SELECT title, totalpageviews, culture, century
FROM artifactmetadata
WHERE totalpageviews > 0
ORDER BY totalpageviews DESC
LIMIT 10
"""
}
query_choice = st.selectbox("Select Analysis", list(queries.keys()))
if st.button("Run Query"):
cursor = conn.cursor()
cursor.execute(queries[query_choice])
results = cursor.fetchall()
columns = [desc[0] for desc in cursor.description]

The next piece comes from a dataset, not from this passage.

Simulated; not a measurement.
{"formula": "LiBeN", "space_group": "P2_1/c", "property": "point defect", "of": {"defect": "Li on Be's site"}, "method": {"name": "HSE06 supercell at one k-point, with the atoms held where r²SCAN left them after a search in PBEsol, and corrected for its size", "program": "VASP 6.6.1, with our DFT code for the band gap and the permittivities, and pydefect 0.10.1 for the correction", "known_error": "This sort of defect wasn't checked systematically, but donors' levels deeper than 0.1 eV were 0.3 eV from measured ones on average, and anion vacancies' 0.5 eV; it binds localised holes less deeply than our study in r²SCAN, by up to 2 eV in the widest gaps."}, "notes": ["Charges from +1 to −1 were calculated, in a supercell of 96 atoms whose images lie 9.8 Å apart. There, at one mean-value k-point, away from Γ, VASP relaxed eleven defect structures with PBEsol, and then, with r²SCAN, the best at each charge that the defect held. A relaxation stops, often at its first step in the second functional, once it is predicted to gain under 4 meV more in the first or 8 meV in the second, and that gain is counted. One that runs out of steps may have up to 50 meV left. The size correction (after Kumagai and Oba) uses a static permittivity of 7.2 to 10.4 by axis.", "Each charge's spin was chosen at a k-point that splits degenerate levels, and in PBEsol unless another came close there, so a higher one may be the true one. Only the nearest neighbours are listed, so longer bonds may be left out.", "The remaining notes are on the crystal's structure and ground state.", "The gap in r²SCAN is typically 20 to 30% too narrow, by our tests."], "caution": "Some of these results are doubtful; see the notes after them.", "values": {"host_band_gap_eV": 3.9, "stable_charges": [1, 0, -1], "transition_levels": [{"charges": "+1/0", "above_valence_band_eV": 0.37, "below_conduction_band_eV": 3.53}, {"charges": "0/-1", "above_valence_band_eV": 0.91, "below_conduction_band_eV": 2.99}]}, "structure": {"cell": {"a": 4.518, "b": 4.722, "c": 5.777, "beta": 125.09}, "sites": [["Li", "4e", 0.1763, 0.042, 0.4119], ["Be", "4e", 0.4189, 0.6073, 0.6071], ["N", "4e", 0.3482, 0.6958, 0.3001]], "relaxed_in": "r²SCAN", "starting_structure": "a measured one from the Crystallography Open Database"}, "ground_state": {"method": "r²SCAN", "program": "our DFT code", "energy_above_hull_meV_per_atom": 0, "magnetic_order": "none"}, "notes_on_the_results": {"notes": ["VASP then ran HSE06 on four of the defect's structures and on the perfect cell, with the atoms held. Those are the states that were stable in r²SCAN or might become so, and the hybrid hasn't tested any other charge. The valence-band top is the perfect cell's highest level, moved by r²SCAN's step from its k-point to the true top, and the gap of 3.9 eV is HSE06's by our DFT code.", "As the Fermi level rises through the gap, the defect's charge goes from +1 to 0, then −1. (+1/0) lies 0.37 eV above the valence-band top and 3.53 eV below the conduction-band bottom. (0/−1) lies 0.91 eV above the valence-band top and 2.99 eV below the conduction-band bottom.", "Counting from the valence-band top, the study from r²SCAN's energies, in the same gap, has (+1/0) unsettled at 0.58 eV; (0/−1) at 1.26 eV. That study's energy at a charge of 0 isn't plain r²SCAN's, whose self-interaction tends to spread a carrier. The trapped hole's energy is taken from its orbital, as calculated in the same structure without that carrier.", "At a charge of −1, it has 3 N at 1.83 to 1.91 Å and 1 Be at 2.11 Å, where Be had 3 N at 1.62 to 1.67 Å and 1 Be at 2.03 Å, and lies 0.4 Å off the site. At a charge of 0, with one unpaired electron and 58% of the atoms' spin on one N, it has 3 N at 1.86 to 1.98 Å and 1 Be at 2.18 Å, where Be had 3 N at 1.62 to 1.67 Å and 1 Be at 2.03 Å, and lies 0.6 Å off the site. At a charge of +1, with two unpaired electrons and 67% of the atoms' spin on three N, it has 3 N at 1.89 to 1.97 Å and 1 Be at 2.21 Å, where Be had 3 N at 1.62 to 1.67 Å and 1 Be at 2.03 Å, and lies 0.7 Å off the site.", "With self-interaction taken out, the study in r²SCAN traps a hole 1.26 eV from the valence-band top, at a charge of 0. Methods can differ by half an eV or more on such a carrier, even on one structure.", "HSE06 often makes so wide a gap too narrow, by a few tenths of an eV or, in the widest, by over 2 eV, so levels may lie further from one edge or both than is given, and one just inside the true gap may be missed.", "The remaining notes are on the crystal's structure and ground state.", "Only estimates put some other structures of this formula higher, so one may still be lower. They rest partly on a stored DFT result in our DFT code's r²SCAN+rVV10, shifted by a fit to the scale of our DFT code's r²SCAN, and partly on structures that a learned potential relaxed, and DFT didn't."]}, "run_times": {"this_property": ["Our DFT code, r²SCAN single point (12 atoms, 90 k-points): 7 s on 4 vCPUs (AMD EPYC).", "Our DFT code, HSE06 single point with band energies (12 atoms, 48 k-points, bands at 1 k-point): 16 s on 16 vCPUs (AMD EPYC).", "Our DFT code, r²SCAN single point with band energies (12 atoms, 180 k-points, bands at 4 k-points): 7 s on 4 vCPUs (AMD EPYC).", "Our DFT code, r²SCAN DFPT Γ-point phonons, permittivity and Born charges with their ground state (12 atoms, 90 k-points, further k-points of its own for the field's response): 19 s on 16 vCPUs (AMD EPYC).", "pydefect, finite-size charge corrections, 18 runs: 2 to 5 s each on 4 vCPUs (AMD EPYC), summing to 54 s.", "Its runs, timed or not, include those on the perfect crystal, and the semilocal search for the defect's structures."]}}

df = pd.DataFrame(results, columns=columns)
st.subheader("Results")
st.dataframe(df)
# Auto-generate visualization
if len(df.columns) >= 2:
fig = px.bar(df, x=df.columns[0], y=df.columns[1],
title=query_choice)
st.plotly_chart(fig, use_container_width=True)
Common Analytical Queries
# Query: Artifacts with most colors
"""
SELECT a.title, COUNT(c.id) as color_count
FROM artifactmetadata a
JOIN artifactcolors c ON a.id = c.artifact_id
GROUP BY a.id, a.title
ORDER BY color_count DESC
LIMIT 10
"""
# Query: Department breakdown
"""
SELECT department, COUNT(*) as count,
AVG(totalpageviews) as avg_views
FROM artifactmetadata
WHERE department IS NOT NULL
GROUP BY department
ORDER BY count DESC
"""
# Query: Dominant color per culture
"""
SELECT culture, color, SUM(percent) as total_percent
FROM artifactmetadata a
JOIN artifactcolors c ON a.id = c.artifact_id
WHERE culture IS NOT NULL
GROUP BY culture, color
ORDER BY culture, total_percent DESC
"""
Troubleshooting
API Rate Limiting
import time
def fetch_with_retry(page, max_retries=3):
for attempt in range(max_retries):
try:
return fetch_artifacts(page=page)
except Exception as e:
if "429" in str(e): # Rate limit
wait_time = 2 ** attempt
time.sleep(wait_time)
else:
raise
raise Exception("Max retries exceeded")
Database Connection Issues
def get_connection():
"""Create database connection with error handling"""
try:
conn = mysql.connector.connect(
host=os.getenv('DB_HOST'),
port=int(os.getenv('DB_PORT', 3306)),
user=os.getenv('DB_USER'),
password=os.getenv('DB_PASSWORD'),
database=os.getenv('DB_NAME'),
connect_timeout=10
)
return conn
except mysql.connector.Error as err:
st.error(f"Database connection failed: {err}")
return None
Handling Missing Data
def safe_extract(artifact, key, default=''):
"""Safely extract nested data"""
value = artifact.get(key, default)
return value if value is not None else default
# Use in extraction
metadata.append({
'id': artifact.get('id'),
'title': safe_extract(artifact, 'title', 'Unknown'),
'culture': safe_extract(artifact, 'culture', 'Unknown'),
# ...
})
Running the Application
# Start the Streamlit app
streamlit run app.py
# The app will open at http://localhost:8501
This skill provides comprehensive guidance for building ETL pipelines with museum APIs, implementing SQL analytics, and creating interactive dashboards with Streamlit.